The Zombies marked the thirtieth anniversary of their gilded pop masterpiece Odessey & Oracle in 1998 with a CD reissue that struck a chord with a whole new generation of melody merchants, from lo-fi purists like Apples In Stereo to loud ’n’ proud rockers like The Foo Fighters.
For the album’s fortieth anniversary, The Zombies’ surviving members reconvened for three warmly received shows at London’s Shepherd’s Bush Empire, where they performed the album in its entirety. Since the band famously split before its initial release, this represented the first time they’d played the songs in public as a group.
It was such a delight to play those songs again–standing ovations after each,” answers drummer Hugh Grundy. The shows were absolutely fantastic.” Those “songs” Grundy refers to aren’t compositions a unit could hastily whip into stage shape after a forty-year layoff. Like the more celebrated pop masterpieces of that era, Pet Sounds and Sgt. Pepper’s, the studio (Abbey Road, in this case, with Beatles engineer Geoff Emerick fresh off the Pepper’s sessions assisting) played a major role in O & O’s style and sonic presentation.
“I hadn’t played with Rod [Argent, keyboardist] and Colin [Blunstone, singer] for forty years,” explains Grundy. “So it took us a few rehearsals to get it right. But in the end I think it was stunning. And having Darian on board was really great; his voice and musical insights were invaluable. It sounded surreal, from my point of view.”

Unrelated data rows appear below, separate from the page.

* monoclinic bismuth chromite: r²SCAN magnetisation μ_0M computed with the r²SCAN functional 0.00 T
* trigonal Mn₁₁Pb₂As₆ (space group P-3m1): r²SCAN magnetisation μ_0M computed with the r²SCAN functional 0.00 T
* hexagonal Mn₄PbAs₂ (space group P6₃/mmc): r²SCAN magnetisation μ_0M computed with the r²SCAN functional 0.00 T
* rhombohedral ThZr₂Fe₉ (space group R-3m): r²SCAN magnetisation μ_0M computed with the r²SCAN functional 1.17 T
* orthorhombic W₂MnB₄ (space group Immm): r²SCAN magnetisation μ_0M computed with the r²SCAN functional 0.00 T
* rhombohedral YFe₃ (space group R-3m): r²SCAN magnetisation μ_0M computed with the r²SCAN functional 1.21 T
* tetragonal La₃Mn₂N₆ (space group I4/mmm): r²SCAN magnetisation μ_0M computed with the r²SCAN functional 0.00 T
* Mn2GaPo (space group P4/nmm): r²SCAN magnetisation μ_0M computed with the r²SCAN functional 0.00 T
* tetragonal FeCu (space group P4/mmm): r²SCAN magnetisation μ_0M computed with the r²SCAN functional 1.44 T
* La3Co14Ir (space group P-62m): r²SCAN magnetisation μ_0M computed with the r²SCAN functional 0.99 T, self-consistent r2SCAN anisotropy field 8.0 T, upper bound on (BH)_max from self-consistent r2SCAN 193 kJ/m³, magnetic hardness parameter κ (self-consistent r2SCAN) 2.01
* trigonal MnCr₂VTe₆ (space group P-31m): r²SCAN magnetisation μ_0M computed with the r²SCAN functional 0.56 T, self-consistent r2SCAN anisotropy field 16.4 T, upper bound on (BH)_max from self-consistent r2SCAN 62 kJ/m³, magnetic hardness parameter κ (self-consistent r2SCAN) 3.83
* tetragonal LaMnCoSi₂ (space group P4/nmm): r²SCAN magnetisation μ_0M computed with the r²SCAN functional 0.00 T
* hexagonal dicobalt boride (space group P6₂22): r²SCAN magnetisation μ_0M computed with the r²SCAN functional 1.23 T
* orthorhombic iron platinum (space group Imma): r²SCAN magnetisation μ_0M computed with the r²SCAN functional 1.48 T, self-consistent r2SCAN anisotropy field 16.1 T, upper bound on (BH)_max from self-consistent r2SCAN 436 kJ/m³, magnetic hardness parameter κ (self-consistent r2SCAN) 2.33
* rhombohedral Co₄Pt₃Sb (space group R-3m): r²SCAN magnetisation μ_0M computed with the r²SCAN functional 0.02 T
* hexagonal Y₄Co₁₉Ir (space group P-6m2): r²SCAN magnetisation μ_0M computed with the r²SCAN functional 1.08 T, self-consistent r2SCAN anisotropy field 15.9 T, upper bound on (BH)_max from self-consistent r2SCAN 232 kJ/m³, magnetic hardness parameter κ (self-consistent r2SCAN) 2.71
* hexagonal Hf₄Fe₇Co (space group P-62m): r²SCAN magnetisation μ_0M computed with the r²SCAN functional 0.99 T
* LaMn2PN (space group Cmcm): r²SCAN magnetisation μ_0M computed with the r²SCAN functional 0.00 T
* tetragonal FeNi₃ (space group I4/mmm): r²SCAN magnetisation μ_0M computed with the r²SCAN functional 1.38 T, self-consistent r2SCAN anisotropy field -0.9 T, upper bound on (BH)_max from self-consistent r2SCAN 0 kJ/m³, magnetic hardness parameter κ (self-consistent r2SCAN) 0.00
* CaCu5-type YFe5 (space group P6/mmm): r²SCAN magnetisation μ_0M computed with the r²SCAN functional 1.59 T
* inverse trirutile Cr₂WO₆ (space group P4₂/mnm): r²SCAN magnetisation μ_0M computed with the r²SCAN functional 0.00 T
DFT results

According to LAK on r2SCAN geometries, an O vacancy (charge +1; the missing O was bonded to 1 In, 1 Ga and 1 Zn; nearest metals Zn at 1.9 Å, Ga at 2.0 Å, In at 2.6 Å, Ga at 2.6 Å and In at 2.9 Å) in InGaZnO4 (amorphous) (remark: not checked against measurements; a learned potential made the glass; it may ionize in a larger cell; this form is never the stable one in HSE06) has an rms width of the whole ESR spectrum from In, Ga and H hyperfine coupling of 88.8 mT, a standard deviation of the complete electron paramagnetic resonance line shape from hyperfine coupling to all indium, gallium and hydrogen nuclei but the single largest contributor of 19.7 mT and an effective fraction of the ~170-atom cell over which the spin is delocalised (participation ratio) of 0.039.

Simulation summary

formula & case & theory & remark & minimum F-Sr distance between adsorbate F and surface Sr [Å] \\
\hline
atomic F adsorbed on bare tetragonal SrTiO3(001), SrO-ended & coverage 0.83 per nm² & r²SCAN+rVV10 & the real surface's reconstruction is left out & 2.38 \\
DFT results

| Crystal | Space group | Functional | Result |
|---|---|---|---|
| B32 NaIn | - | DFT-r2SCAN | In 5s partial density of states at the Fermi level per eV per In atom 0.072; In 5p partial density of states at the Fermi level per eV per In atom 0.15 |
| AlSiTe3 | P-31m, no. 162 | r2SCAN+rVV10 | stiffness coefficient c11 104 GPa; stiffness coefficient c12 28.1 GPa; stiffness coefficient c13 8.0 GPa; stiffness coefficient c33 29.0 GPa; stiffness coefficient c44 7.5 GPa; stiffness coefficient c15 1.9 GPa |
Simulation summary

formula; symmetry; theory; Nb–Ru nearest-neighbor distance [angstrom]; first-neighbor distance r(Au–Au) [angstrom]
AuRuNb; Cmcm; r2SCAN; 2.69; 2.76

HSE06, on r²SCAN+rVV10's cells predicts that Cs₂AgSbI₆ [P3̄m1] has a HSE06 bandgap pressure coefficient dE_g/dP of -203.1 meV per GPa.

HSE06, on r²SCAN's cells predicts that Cs2CuAuO2 [Fmmm] has a HSE06 bandgap pressure coefficient dE_g/dP of -40.0 meV per GPa.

Grundy keeps his chops sharp these days with a band called Joe Public–“Just a local rock group,” he says–but to the delight of Zombies fanatics on this side of the Atlantic, he’s fairly certain the world hasn’t heard the last of the reunited band playing Odessey & Oracle. “I think it’s almost certain now that we’ll be coming to the USA. We’re just not sure when.”